Pruitt’s motorcade used its sirens to move him quickly when he was running late, such as when he had dinner plans at Le Diplomate, an expensive French restaurant, according to reports.
The EPA chief was on Capitol Hill Wednesday morning to testify before a Senate subcommittee on agency’s budget but he ended up facing some of his toughest questions and criticism to date, particularly from Democrats who were given free reign to repeatedly ask Pruitt about the multiple scandals surrounding his tenure at the EPA.
Protestors at a Senate hearing Wednesday morning called on EPA administrator Scott Pruitt to be fired over the multiple scandals at his agency.
EPA administrator Scott Pruitt faced multiple questions and criticisms during a Senate hearing about the scandals surrounding his time at the environmental agency.
Pruitt is facing dozens of investigations about his time in office, ranging from the cost of his security detail, thousands of dollars spent on first-class travel, the pay raises given to aides, the installation of a $43,000 soundproof phone booth in his office, and the cheap rent of a condo he received that is tied to lobbyists.
Sen. Tom Udall, a Democrat who has called on Pruitt to resign, asked him about reports he liked his motorcade to use the vehicles’ flashing lights and sirens to cut through traffic.
“There are policies in place regarding the use of lights” and those were followed, Pruitt said.
But Udall asked him repeatedly if he encouraged the action.
“I don’t recall that happening,” Pruitt said.
Udall then disclosed an internal email from then-EPA special agent Pasquale “Nino” Perrotta indicating Pruitt wanted the sirens used.

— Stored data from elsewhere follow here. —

According to ML-r2SCAN+rVV10 with HSE06 band edges, Cu3Au (111) on WO3 (−101) has an electron barrier of 0.03 eV.
According to ML-HSE06 + SOC, the junction between GaSb and SiGe (25% Ge) on In0.3125Al0.6875As(110) (remark: this method failed a lab check) has a hole barrier from the first layer into the second of 0.79 eV.
According to ML-r²SCAN, Na2HgO2 (P43212) has an electron effective mass of 1.09 electron masses.
At the ML-r2SCAN+U and HSE06 level, Li2SnO2 (No. 164) shows an electronic permittivity of 4.87.
According to ML-r2SCAN+rVV10, Li (110) on TaN-terminated ε-TaN-structured TaN (0001) (remark: this method failed a lab check) has a work of separation of 3.04 J/m².
According to ML-HSE06, the (100) surface of C5H6N3LiO7 (P21/m) (from the bulk band edges) has an ionization energy of 7.17 eV.
At the ML-r2SCAN+rVV10 level, amorphous Si77La13P10 oxide (remark: a learned potential made the glass) shows a Young's modulus of 61 GPa.
According to ML-r²SCAN, glassy Si0.59Sc0.41O1.05N0.5 (remark: a learned potential made the glass) has a formation energy of -2.57 eV/atom.
According to ML-r2SCAN and r2SCAN+rVV10, SrBi2Te4 (No. 19) has a static dielectric constant of 42.7.
According to ML-r2SCAN+rVV10, Sb2S3 (100) (Pnma) on a CuAl2 (110) (I4/mcm) substrate (remark: this method failed a lab check) has a work of separation of 0.95 J/m².
According to ML-r2SCAN with hybrid band edges, amorphous B0.6Tm0.4O1.5 on InGaAs2 (remark: a learned potential made the glass; this method failed a lab check; 4f levels left out) has an electron barrier of 3.88 eV.
According to ML-r2SCAN with HSE06 band edges, nitrogen on the oxygen site in Sr2CoTaO6 (No. 225) (in the growth that favours it most) (remark: further charges may be stable) has a formation energy with Fermi level in mid gap of 3.22 eV.
At the ML-r2SCAN+rVV10 with HSE06 band edges level, Pnnm RuP2(001) on Pnma LaScO3(111) shows a valence offset (film less substrate) of 2.83 eV.
At the ML-r²SCAN level, a (10-10)-oriented FeMo3P4 surface (No. 146) shows a work function of 4.87 eV.
According to ML-r2SCAN+rVV10 with HSE06 band edges, AlP (110) (F-43m) covered by Mo5Si3 (101) (I4/mcm) (remark: this method failed a lab check) has an electron barrier of 0.64 eV.
According to ML-r²SCAN, Li3CuS8 (No. 14) has an estimated band gap of 0.37 eV.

An internal email from then-EPA special agent Pasquale “Nino” Perrotta indicating EPA administrator Scott Pruitt wanted his motorcade to use flashing lights and sirens.
The email, sent in February 2017 shortly after Pruitt was confirmed, had the subject line “Lights and Sirens.” It added “Btw – Administrator encourages the use.” Perrotta also wrote the agency’s justification for Pruitt’s first-class travel. He later resigned.
Additionally, a U.S. senator blasted Pruitt for flying first-class because of security reasons, saying no one ‘knows who you are.’
Pruitt’s team claimed the administrator needed heavy security protection because of death threats.
But Patrick Leahy, also a Democrat, blasted the agency chief for claiming he needed first class travel for security reasons, saying it was ‘silly.’
“What a silly reason you had to fly first class,” Leahy said. “Nobody even knows who you are.”
Udall also told Pruitt: “Your tenure at the EPA is a betrayal of the American people. You have used your office to enrich yourself at the expense of the American people.”
The EPA administrator used a defense he has used in other appearances before lawmakers. He blamed staff and processes for allowing some of incidents to take place.
“I would not make the same decisions again,” he said.
“But some of the areas of criticism are, frankly, areas of the agency where processes were not properly in place to prevent certain abuses from happen,” he said, specifically referring to the phone booth installation.
He also touted all the regulations his agency has dismantled.
Pruitt also revealed under questioning that he has set up a legal defense fund.
“It’s been set up,” he said when a Democratic senator asked about its existence.
President Donald Trump supports his agency chief but several members of Congress do not.
Last month a group of 131 representatives and 39 senators signed a resolution calling on Pruitt to resign.
President Donald Trump supports his appointee to the EPA but Sen. Patrick Leahy blasted Scott Pruitt for traveling first class for security reasons, saying ‘nobody even knows who you are.’
Pruitt was also asked about a report an aide helped Pruitt find a new place to live.
He called the aide “a longtime friend” who used her ‘personal time’ to help him. He noted he did not pay her for this service.
“Then that’s a gift, that’s a violation of federal law,” Sen. Tom Udall said, noting that subordinates of federal officials are prohibited from providing free services.